Right now, DrRacket has three commenty operations in the "Racket" menu:

Is that the plan? I guess the big question with that plan is whether or not we want to support comment/uncommenting via region comments where we don't do things line by line but instead put an open comment in one place and close comment in another place, possibly far away from each other.

I'm not sure we need special IDE support for #;-style comments but maybe I'm missing something there? Opinions welcome. :)

greghendershott commented 10 months ago

On the one hand: I'm inclined to say it's sufficient for the info key to supply all information only knowable by the lang. The end.

On the other hand: I agree it's worth thinking through some examples of how tools would actually use the information. If I sounded dismissive, sorry, it's only because...

On the third hand: A lot of the Emacs commenting code seems to be accreted over decades; I would love to avoid learning too much about it, if setting a few comment-xxx vars seems to suffice. :smile:


Setting aside the DrRacket comment box:

And... I think that's it?

Problem set:
(a) Using the text for analysis, please answer these short questions, marking the answers alike:
(i) How many commenty operations does DrRacket have, and in which menu?
(ii) When did greghendershott comment?
(iii) Over what span of time does a lot of the Emacs commenting code seem to have been accreted?
(b) Decide whether each statement below agrees with the text for analysis. Reply yes or no to each, and quote the words that decide it.
(i) The writer is certain that #;-style comments need special IDE support.
(ii) The writer is inclined to say that the info key need only supply the information that the lang alone can know.
(iii) The writer would love to learn as much as possible about the Emacs commenting code.

Given records:

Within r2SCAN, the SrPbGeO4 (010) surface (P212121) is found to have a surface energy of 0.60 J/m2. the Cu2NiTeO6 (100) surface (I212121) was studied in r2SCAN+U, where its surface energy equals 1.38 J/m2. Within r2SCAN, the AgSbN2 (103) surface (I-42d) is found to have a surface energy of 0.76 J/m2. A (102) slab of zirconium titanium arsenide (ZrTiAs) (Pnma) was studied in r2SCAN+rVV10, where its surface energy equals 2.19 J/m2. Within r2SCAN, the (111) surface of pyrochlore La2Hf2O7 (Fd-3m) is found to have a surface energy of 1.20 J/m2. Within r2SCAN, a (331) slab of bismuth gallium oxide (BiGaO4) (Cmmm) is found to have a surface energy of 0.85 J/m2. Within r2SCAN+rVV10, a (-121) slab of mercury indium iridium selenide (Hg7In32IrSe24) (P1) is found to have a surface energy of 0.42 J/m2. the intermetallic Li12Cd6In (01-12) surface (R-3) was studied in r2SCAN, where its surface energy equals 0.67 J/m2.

* * *

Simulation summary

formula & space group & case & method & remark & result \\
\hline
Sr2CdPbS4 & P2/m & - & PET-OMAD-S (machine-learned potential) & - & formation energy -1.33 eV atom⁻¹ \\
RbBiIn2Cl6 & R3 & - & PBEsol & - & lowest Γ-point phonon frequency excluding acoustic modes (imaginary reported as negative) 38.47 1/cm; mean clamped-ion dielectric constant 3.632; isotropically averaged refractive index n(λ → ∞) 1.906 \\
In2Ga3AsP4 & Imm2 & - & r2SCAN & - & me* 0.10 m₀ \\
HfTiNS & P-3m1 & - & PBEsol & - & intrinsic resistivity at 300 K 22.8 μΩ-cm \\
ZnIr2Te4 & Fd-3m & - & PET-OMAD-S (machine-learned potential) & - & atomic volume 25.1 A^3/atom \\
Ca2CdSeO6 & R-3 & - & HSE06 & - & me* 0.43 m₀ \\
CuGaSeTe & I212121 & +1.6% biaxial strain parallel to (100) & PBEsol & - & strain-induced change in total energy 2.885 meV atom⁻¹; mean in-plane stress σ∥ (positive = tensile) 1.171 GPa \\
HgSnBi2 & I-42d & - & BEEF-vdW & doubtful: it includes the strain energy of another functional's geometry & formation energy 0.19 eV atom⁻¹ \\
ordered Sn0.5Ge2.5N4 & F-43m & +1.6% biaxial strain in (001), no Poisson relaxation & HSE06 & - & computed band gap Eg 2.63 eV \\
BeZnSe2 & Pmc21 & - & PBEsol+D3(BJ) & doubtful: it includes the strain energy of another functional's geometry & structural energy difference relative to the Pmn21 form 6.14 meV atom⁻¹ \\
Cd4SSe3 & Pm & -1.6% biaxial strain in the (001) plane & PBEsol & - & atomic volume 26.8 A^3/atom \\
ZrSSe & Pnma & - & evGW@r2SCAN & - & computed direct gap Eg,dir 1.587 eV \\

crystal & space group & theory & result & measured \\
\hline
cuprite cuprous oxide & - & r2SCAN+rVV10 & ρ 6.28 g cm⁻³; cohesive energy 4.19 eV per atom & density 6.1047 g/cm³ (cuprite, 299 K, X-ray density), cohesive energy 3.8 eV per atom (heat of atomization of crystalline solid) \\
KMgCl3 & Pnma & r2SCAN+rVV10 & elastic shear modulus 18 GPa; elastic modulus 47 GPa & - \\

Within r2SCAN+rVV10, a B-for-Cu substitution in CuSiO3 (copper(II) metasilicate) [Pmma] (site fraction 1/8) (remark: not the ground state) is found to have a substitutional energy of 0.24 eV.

List of answers:
(a)
(i) Three, in the "Racket" menu.
(ii) 10 months ago.
(iii) Over decades.

(b)
(i) No: "I'm not sure we need special IDE support for #;-style comments"
(ii) Yes: "I'm inclined to say it's sufficient for the info key to supply all information only knowable by the lang."
(iii) No: "I would love to avoid learning too much about it"